While the annual Tel Aviv homosexual pride parade is one of the largest in Israel, attracting an estimated 100,000 participants, the campaign will broaden in a push for homosexual tourism all year round.

“We’re building a plan for a long-term strategy,” Israel’s Tourism Minister Yariv Levin told Ynet News reporters.

“Different organizations that we work with have marked the LGBT community as one that has significant potential for growth, and  certainly want to break into larger numbers than we have today.”

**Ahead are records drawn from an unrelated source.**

In 8.159 6.522 0.605
O 11.066 1.607 0.931
In 7.598 3.388 0.91
O 4.275 5.519 0.858
O 1.436 9.921 0.938
O 2.292 13.083 0.939
O 12.508 4.19 1.075
Zn 8.298 12.609 1.121
O 7.871 1.236 1.323
O 6.694 8.236 1.291
O 4.53 10.706 1.261
O 2.534 3.109 1.394
O 10.057 9.871 1.473
In 2.693 6.767 1.59
In 12.881 9.509 1.552
O 5.644 2.945 1.838
O 7.328 11.088 1.793
O 4.767 0.14 1.934
O 7.133 5.204 1.873
In 12.893 2.222 2.02
O 9.56 3.535 2.14
O 12.267 7.711 2.209
O 9.923 12.82 2.244
In 2.763 1.23 2.382
In 2.846 10.034 2.429
Zn 5.194 4.734 2.543
In 13.044 5.806 2.519
O 8.859 7.188 2.611
In 8.243 9.252 2.587
In 9.642 1.46 2.7
In 6.332 1.182 2.828
Zn 5.515 7.975 2.841
O 12.566 11.026 2.912
O 3.65 8.145 3.038
In 5.54 11.456 2.973
In 10.527 11.118 3.183
O 0.856 1.26 3.338
O 1.624 6.373 3.331
Zn 10.695 7.571 3.306
O 0.278 3.934 3.49
O 11.482 2.167 3.726
O 5.573 6.191 3.788
O 3.592 11.422 3.825
O 11.415 5.868 3.897
In 7.697 5.993 3.854
O 6.444 9.469 3.882
O 3.929 3.745 3.986
O 1.508 9.387 3.957
O 7.931 1.782 4.06
In 10.555 4.063 4.095
O 9.857 9.183 4.097
O 6.433 12.842 4.173
In 2.101 4.593 4.295
O 3.599 1.023 4.414
In 0.2 10.736 4.676
O 8.647 4.482 4.787
In 13.319 2.419 4.974
In 2.565 7.869 4.951
Ga 3.039 12.694 4.998
O 10.461 11.483 5.228
H 9.939 0.907 5.347
Ga 4.229 2.538 5.331
O 1.255 12.34 5.469
O 3.124 5.921 5.723
In 7.774 2.895 5.772
In 5.21 5.649 5.815
O 6.961 6.907 5.907
In 6.311 8.939 5.921
O 5.781 3.506 5.96
O 12.439 9.719 6.018
O 11.375 3.644 6.115
O 1.343 3.702 6.106
Ga 9.857 12.905 6.129
In 10.308 9.523 6.162
In 6.28 12.577 6.167
O 0.932 7.319 6.26
O 4.152 8.72 6.321
O 4.072 12.434 6.497
O 13.302 1.37 6.808
Ga 12.888 8.2 6.941
O 8.324 9.033 6.886
O 8.251 12.468 6.951
O 3.616 2.283 7.05
O 11.136 7.518 7.065
O 6.081 10.682 7.101
In 11.163 1.921 7.27
In 1.612 5.618 7.342
O 8.998 5.295 7.38
In 11.148 5.41 7.401
In 0.621 12.666 7.418
O 6.168 0.839 7.488
O 8.846 2.285 7.453
In 3.888 10.503 7.567
O 10.947 13.249 7.592
In 1.535 2.491 7.907
O 5.13 5.585 7.887
In 8.106 7.067 7.914
O 1.819 10.807 8.125
In 4.205 0.454 8.209
O 13.107 5.084 8.197
O 10.355 10.316 8.208
In 8.141 10.697 8.226
In 4.645 3.635 8.389
O 2.07 0.424 8.483
In 7.948 0.694 8.715
O 13.069 8.667 8.706
O 2.589 4.249 8.791
O 2.412 6.929 8.856
In 4.524 7.31 8.927
In 8.67 3.89 8.966
O 6.506 7.856 8.992
O 11.681 2.269 9.211
O 4.096 12.016 9.283
O 13.104 12.461 9.288
In 1.616 8.862 9.418
O 3.81 9.274 9.393
In 11.02 12.047 9.406
O 10.634 4.842 9.481
In 11.15 8.763 9.519
O 6.401 3.414 9.562
O 8.968 12.357 9.555
O 4.151 1.958 9.745
O 9.196 7.958 9.729
O 0.803 2.509 9.96
In 12.577 4.118 10.033
O 8.083 5.565 10.047
O 6.992 10.5 9.951
In 2.037 11.99 10.044
Zn 13.104 0.864 10.202
O 8.826 2.133 10.169
O 6.716 0.194 10.363
In 2.365 5.556 10.586
Ga 10.55 1.99 10.672
In 4.997 10.739 10.667
O 4.475 6.071 10.84
In 7.384 8.489 10.829
O 11.722 7.161 10.853
O 1.066 10.319 10.945
In 6.398 4.997 11.02
In 9.855 6.188 10.998
O 11.065 10.423 10.966
O 11.321 0.342 11.079
In 5.839 1.832 11.089
In 2.544 1.959 11.081
In 7.862 11.976 11.327
O 1.428 0.183 11.381
O 1.716 7.709 11.365
O 0.431 5.112 11.451
O 11.345 3.286 11.706
O 5.472 8.993 11.832
Zn 12.79 10.707 11.853
O 3.329 11.31 11.899
O 2.774 3.86 12.008
O 6.869 6.68 12.235
In 13.25 7.116 12.247
O 8.181 9.843 12.303
O 5.995 11.834 12.428
O 4.19 1.334 12.46
O 6.127 3.457 12.462
In 2.363 9.516 12.482
In 4.905 7.096 12.734
O 9.651 7.327 12.777
In 10.18 9.361 12.796
O 9.186 12.521 12.801
O 12.374 9.045 12.942
O 8.891 4.591 12.989
Ga 0.898 0.057 13.184
O 12.836 12.209 13.16
In 11.04 13.253 13.163
In 1.008 3.979 13.3
Ge 0.324 6.146 16.2
Ge 3.039 3.018 16.304
Ge 5.48 5.324 16.333
Ge 8.672 8.46 16.255
Ge 8.84 3.172 16.438
Ge 2.191 7.829 16.359
Ge 5.529 -0.094 16.527
Ge 11.022 10.884 16.505
O 9.946 9.525 16.822
O 4.217 4.212 16.888
O 6.636 1.014 17.355
O 10.792 5.957 17.745
O 6.447 5.697 17.79
O 8.254 7.664 17.767
H 2.484 8.175 17.817
O 4.586 10.457 17.824
O 2.464 2.36 17.857
O 8.332 2.794 18.104
O 5.684 8.105 18.131
O 0.024 -0.125 18.219
H 11.174 2.204 18.255
H 10.701 2.726 18.491
Si 6.92 7.097 18.46
Si 7.025 1.979 18.596
O 1.323 4.575 18.73
Si 5.169 9.412 18.926
O 5.845 2.998 18.968
Si 2.239 3.318 19.137
Si 0.143 5.584 19.153
O 8.96 10.668 19.285
Si 10.561 10.736 19.535
O 3.579 3.98 19.712
O 6.429 10.031 19.698
O 0.78 6.907 19.832
O 7.277 1.148 19.953
O 4.065 8.934 19.987
O 10.971 9.243 19.984
O 10.44 4.871 20.129
O 7.261 7.042 20.064
Si 5.09 3.755 20.155
Si 7.647 10.949 20.177
O 1.611 2.455 20.351
O 5.637 5.215 20.485
O 10.873 0.406 20.748
Si 0.481 8.176 20.788
O 9.545 2.632 21.239
Si 6.907 5.899 21.169
Si 9.599 4.246 21.349
O 8.109 4.835 21.289
O 1.849 8.891 21.287
Si 3.392 8.419 21.354
O 3.373 6.792 21.464
O 5.15 2.963 21.569
O 7.894 10.665 21.741
Si 10.46 1.457 21.896
Si 1.629 2.93 21.903
O 1.686 4.578 21.865
O 11.101 7.612 22.124
Si 2.704 5.708 22.479
O 0.379 2.183 22.577
O 4.163 9.09 22.61
O 6.506 6.399 22.668
O 2.903 2.45 22.757
O 10.332 4.607 22.75
Si 4.283 3.278 22.903
Si 8.198 0.065 23.14
O 9.693 0.664 23.081
O 3.918 4.847 23.133
O 7.191 1.305 23.375
O 4.869 0.15 23.549
O 1.831 6.593 23.521
Si 0.41 7.387 23.592
Si 4.346 10.022 23.921
O 5.121 2.728 24.149
Si 5.816 1.275 24.218
Si 9.941 5.15 24.216
O 8.358 5.372 24.164
Si 7.073 6.321 24.196
O 0.641 8.846 24.235
O 7.967 10.358 24.334
O 10.739 6.527 24.491
O 7.532 7.806 24.596
O 2.909 10.21 24.623
O 5.488 9.399 24.9
Si 7.089 9.258 25.127
Si 1.634 9.511 25.309
O 10.236 4.125 25.434
O 6.137 5.704 25.39
O 6.112 0.992 25.791
O 8.308 2.429 26.065
O 0.788 10.575 26.201
O 2.209 8.326 26.253
Si 9.208 3.672 26.602
H 9.635 7.946 26.628
O 7.505 9.335 26.7
Si 6.887 2.036 26.759
Si 6.536 4.959 26.797
O 6.016 3.419 26.853
O 8.168 4.896 26.951
Si 8.635 8.525 27.552
Si 2.437 8.35 27.845
Si 0.802 10.855 27.802
O 9.943 3.213 27.958
O 1.668 0.84 28.072
O 5.925 5.731 28.094
O 7.221 1.439 28.207
O 3.942 8.797 28.207
H 3.911 3.638 28.25
O 2.062 6.907 28.428
O 8.022 7.417 28.534
O 1.454 9.505 28.478
O 10.737 -0.324 28.557

A reaction's end (Ge96H5O71Si30, net moment 1 μB), relaxed in r2SCAN:
202
Lattice="11.3532 0 0 0 11.3532 0 -0.0758 -0.4005 28.642" pbc="T T T"
O 11.344 5.676 0.366
O 5.649 11.2 0.372
Ge 9.836 10.1 0.642
Ge 6.937 6.857 0.808
Ge 10.274 4.363 0.889
Ge 6.701 1.103 1.046
Ge 3.658 3.679 1.048
Ge 2.013 1.838 1.107
Ge 1.143 6.777 1.14
Ge 4.516 10.03 1.055
Ge 8.438 5.457 2.16
Ge 11.18 8.562 2.154
Ge 0.061 2.725 2.296
Ge 5.661 8.324 2.324
Ge 8.447 11.262 2.272
Ge 5.471 2.715 2.366
Ge 2.719 5.457 2.425
Ge 2.864 11.281 2.373
Ge 9.828 7.009 3.584
Ge 1.34 9.823 3.645
Ge 9.906 1.312 3.659
Ge 7.035 4.099 3.662
Ge 4.198 6.926 3.715
Ge 7.105 9.766 3.719
Ge 4.233 1.258 3.881
Ge 1.33 4.104 3.873
Ge 8.467 2.703 5.094
Relaxed structures: amorphous SiO2/HfO2 with an oxide layer of 50% Li and 50% Pr

Each slab has the added oxide between SiO2 below and HfO2 above. Learned potentials melted, quenched and relaxed it. DFT then relaxed only its middle, for up to 12 steps.

A slab (Hf24Li4O104Pr4Si24), relaxed in r2SCAN:
160
Lattice="10.5 0 0 0 10.5 0 0 0 28" pbc="T T F"
O 6.88 1.986 5.077
O 9.453 3.037 5.067
O 0.9 5.006 5.17
O 8.8 5.603 5.291
O 7.811 8.13 5.312
O 8.746 0.333 5.45
O 3.539 5.602 5.468
O 6.226 5.941 5.57
O 4.389 0.881 5.729
Si 8.409 1.913 5.653
Si 9.922 4.499 5.687
O 1.839 7.519 5.681
O 4.967 3.49 5.776
Si 2.026 5.938 5.934
Si 7.684 6.596 5.913
Si 5.539 1.998 6
O 10.185 8.838 6
O 2.057 10.131 5.981
Si 4.941 5.082 6.087
Si 8.664 9.329 6.06
Si 1.22 8.806 6.424
Si 3.386 0.126 6.771
O 8.416 2.32 7.224
O 10.035 4.465 7.316
O 5.978 1.661 7.546
O 1.813 5.718 7.535
O 7.998 6.759 7.528
O 3.985 9.291 7.457
O 8.048 9.364 7.58
O 4.933 5.23 7.69
O 3.024 1.074 8.014
O 1.264 8.725 8.045
O 1.68 3.224 8.113
Si 0.859 4.606 8.23
O 5.887 7.891 8.239
Si 7.259 2.281 8.339
Si 7.469 8.053 8.38
Si 4.512 8.521 8.758
Si 2.701 2.327 8.933
O 6.702 3.723 8.857
Si 5.2 4.329 9.012
O 3.279 7.564 9.184
O 4.05 3.167 9.288
Si 1.847 8.278 9.485
O 7.591 1.382 9.59
O 0.533 4.841 9.753
O 8.057 8.37 9.875
O 10.085 10.253 10.011
O 1.868 1.7 10.209
O 5.187 5.337 10.261
O 4.883 9.177 10.253
O 2.015 9.668 10.323
O 1.054 7.245 10.46
Si 0.952 0.367 10.674
Si 8.939 9.386 10.845
Si 1.199 5.694 10.954
Si 7.998 1.66 11.139
O 9.396 2.465 11.159
O 2.735 5.267 11.189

“Tel Aviv has a lot to offer the gay crowd, and they are beginning to understand this in Israel,” one gay activist Oshri told Ynet News . “I think that Israel is in a very good place, especially for the Middle East, as the only state in which it’s legal to be gay,”

As previously reported, in February, Prime Minister Benjamin Netanyahu expressed his support for the Knesset’s designation of an “LGBT Rights Day.” The Knesset is the legislative body in Israel similar to the American Congress.

“I came here in the middle of my schedule, which was no less busy, to say one sentence to the members of the LGBT community: ‘Every man was created in the image of God.’ That is the idea brought by our nation to mankind thousands of years ago, and it is the principle that must guide our national lives today,” Netanyahu stated.

Israel and Homosexuality

Homosexuality was legalized in Israel in 1988, and homosexual adoption was permitted following a 2008 court ruling. The Tel Aviv pride parade has been held each June since 1998, and some characterize the city as “the gay capital of the Middle East.”

In 2009, a pair of lesbians filed suit against Yad Hashmona, a Messianic Jewish kibbutz near Jerusalem, for declining to host a “marriage” celebration at the moshav. In 2012, the Jerusalem Magistrate Court ruled against Yad Hashmona, rejecting the hotel owner’s arguments that they should have the right to practice their religion.

The case was then appealed, but in June 2014, Judge Moshe Yoad Cohen upheld the ruling and agreed that Yad Hashmona was guilty of violating Israeli law. As a result of the rulings, the owners of the hotel closed the wedding hall due to fear of further lawsuits.

Israel: God’s People, God’s Land

“I feel sad that people are getting so far from God and celebrating the victory of sin,” manager Tsuriel Bar-David told reporters.

“I feel shame that this behavior is now officially becoming ‘normal’ and accepted. I feel that we are getting closer and closer to the days when being a follower of Jesus—Yeshua–will not be accepted anymore, and that those who would like to stay faithful will have no choice but to be set apart from the ‘normal’ society.”